Yes, fashionistas will cling to every word, want to know the gossip and be intrigued by how Halston dealt with homophobia back in the day. But, even if fashion is not your thing, this will be a lesson in Business 101 and a cautionary tale. What to do and what not to do.
It’s all here. The rise and fall. From Halston’s beginning as a milliner at Bergdorf Goodman, to creating Jackie Kennedy’s iconic pillbox hat. To starting his own brand and creating 30 active and very lucrative licenses. Then over-ambition, hubris—or fate—takes over. The historic partnership with JC Penny, which got a lot of pushback from the high fashion industry. His tenure as the CEO then an employee of Halston Enterprises. The downward business spiral that left him on the outside looking in.
This revealing film plays out almost like the story of old musicians from the ’60s or ’70s who sold the rights to their music, brand or name, only to be haunted by the royalties they lost and the control they surrendered. The difference? Not much. This story is about fashion. Same predicament. Same stink.
Famous jet setters abound—Liza Minnelli, Marisa Berenson, Pat Cleveland—and though the fast circle Halston ran in is intriguing, it’s not nearly as compelling as his Midwestern family life, business downfall and his battle against AIDS. His fire burned bright, but not forever.
Director Frédéric Tcheng has walked this runway before: Co-producer Valentino: The Last Emperor; co-director Diana Vreeland: The Eye Has to Travel: director Dior and I. His strength is working with editor Èlla Gasull Balada (The King) to assemble an impressive archive of photos, videos and interviews that shed light on a fashion impresario who, till this day, is recognized by just his last name. Does the director miss a stitch? Yes.

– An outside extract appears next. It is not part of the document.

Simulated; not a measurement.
{"formula": "Li2Pd2Cd2InSn", "space_group": "P-4m2", "property": "orbital make-up of the electronic states", "method": {"name": "r²SCAN, with Löwdin's projections of the states", "program": "our DFT code", "known_error": "In our tests on 61 crystals, our DFT code and VASP agreed within 0.05 eV on a centre and 1 point on a share nine times in ten, but another choice of orbitals often changes a share by 10 to 60% of itself, and typically moves a centre by 0.1 eV, or by 0.3 for an early metal's d and 0.7 for a metal's p."}, "notes": ["Our DFT code projects the states on free atoms' orbitals, made orthogonal by Löwdin's method, and our own script averages over energy, so counts and shares are approximate.", "A shell's centre is the mean energy of the middle 80% of its filled states, over all its element's atoms, and its marks are the means around their 10% and 90% points. Its count includes its share of the bonds, so a formally empty shell has one too.", "In our tests against measurement (in arXiv:1505.05245 and arXiv:2007.11150), r²SCAN put the d states of Zn and Cd 1.6 to 3.2 eV too high.", "Energies are from the Fermi level, and states are counted down to −12 eV, or −17 for Cd 4d, In 5s, In 5p, Sn 5s and Sn 5p. A shell may have gaps between its marks, so its centre is a mean and needn't be a level. Weight in a distant band can pull a mark far out, and the centre too.", "Densities of states are of both spins, and are converged to about 5%, except beside narrow peaks and in dips. Those at the Fermi level are averaged over about 0.1 eV, so beside a steep edge they take in its tail.", "The rest of the states lies in shells that aren't named, such as most elements' outer s, or in no orbital, as between the atoms. Most metals' empty p shells aren't projected on, so their neighbours' counts and shares take in part of that weight.", "These states are calculated without spin–orbit coupling, which would split In 5p and Sn 5p."], "values": {"filled_shells": {"Pd 4d": {"electrons_per_atom": 9.5, "centre_eV": -3.27, "lower_mark_eV": -4.5, "upper_mark_eV": -2.1}, "Cd 4d": {"electrons_per_atom": 10.0, "centre_eV": -9.3, "lower_mark_eV": -9.5, "upper_mark_eV": -9.1}, "In 5s": {"electrons_per_atom": 1.3, "centre_eV": -5.95, "lower_mark_eV": -8.4, "upper_mark_eV": -1.7}, "In 5p": {"electrons_per_atom": 2.9, "centre_eV": -2.73, "lower_mark_eV": -5.9, "upper_mark_eV": -0.5}, "Sn 5s": {"electrons_per_atom": 1.5, "centre_eV": -7.8, "lower_mark_eV": -9.8, "upper_mark_eV": -2.6}, "Sn 5p": {"electrons_per_atom": 3.4, "centre_eV": -3.04, "lower_mark_eV": -5.9, "upper_mark_eV": -0.6}}, "states_at_the_fermi_level_per_eV_per_atom": 0.26, "mean_states_per_eV_per_atom_in_ranges_from_the_fermi_level": {"−1.5 to 0 eV": 0.34, "−0.3 to 0 eV": 0.28, "0 to 0.3 eV": 0.25, "0 to 1.5 eV": 0.23}, "shares_at_the_fermi_level_percent": {"In 5p": 26, "Sn 5p": 26, "Pd 4d": 17, "In 5s": 3, "Sn 5s": 3, "Cd 4d": 1, "the rest": 24}, "states_at_the_fermi_level_per_eV_per_atom_of_its_element": {"Pd 4d": 0.17, "Cd 4d": 0.009, "In 5s": 0.07, "In 5p": 0.53, "Sn 5s": 0.06, "Sn 5p": 0.53}}, "structure": {"cell": {"a": 4.623, "c": 6.482}, "sites": [["Li", "2g", 0, 0.5, 0.2494], ["Pd", "2g", 0, 0.5, 0.7463], ["Cd", "1a", 0, 0, 0], ["Cd", "1c", 0.5, 0.5, 0.5], ["In", "1b", 0.5, 0.5, 0], ["Sn", "1d", 0, 0, 0.5]], "relaxed_in": "r²SCAN", "starting_structure": "a calculated one from the Open Quantum Materials Database"}, "ground_state": {"method": "r²SCAN", "program": "our DFT code", "energy_above_hull_meV_per_atom": 0, "magnetic_order": "none"}, "notes_on_the_results": {"notes": ["Within 1.5 eV of the Fermi level the density of states, per eV and atom and averaged over about 0.1 eV, is highest (0.41) at −1.35 eV. Within 1.5 eV of the Fermi level it is lowest (0.20) at +0.80 eV."]}, "run_times": {"this_property": ["Our DFT code, r²SCAN single point with density of states (8 atoms, 384 k-points, 1,960-point k-mesh for the density of states): 88 s on 4 vCPUs (Intel Xeon)."]}}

There is a fictional subplot involving a character, a pseudo archivist (Tavi Gevinson), rifling through files at Halston Enterprises to get the real scoop on the company and Halston. It’s a distracting device that was possibly designed to enhance the doc. It doesn’t. It’s an unnecessary sidetrack. Frivolous. But, not a faux pas that’s big enough to take viewers’ attention away from the core of the doc: Roy “Halston” Frowick, a young man from Idaho who became a fashion pioneer and died before his time.
The jazzy musical score by Stanley Clarke comes as a total surprise and adds a touch of class and hip sophistication. The visuals by cinematographer Chris W. Johnson work on multiple levels.
Halston thoughtfully captures both a meteoric rise and a dramatic fall to earth.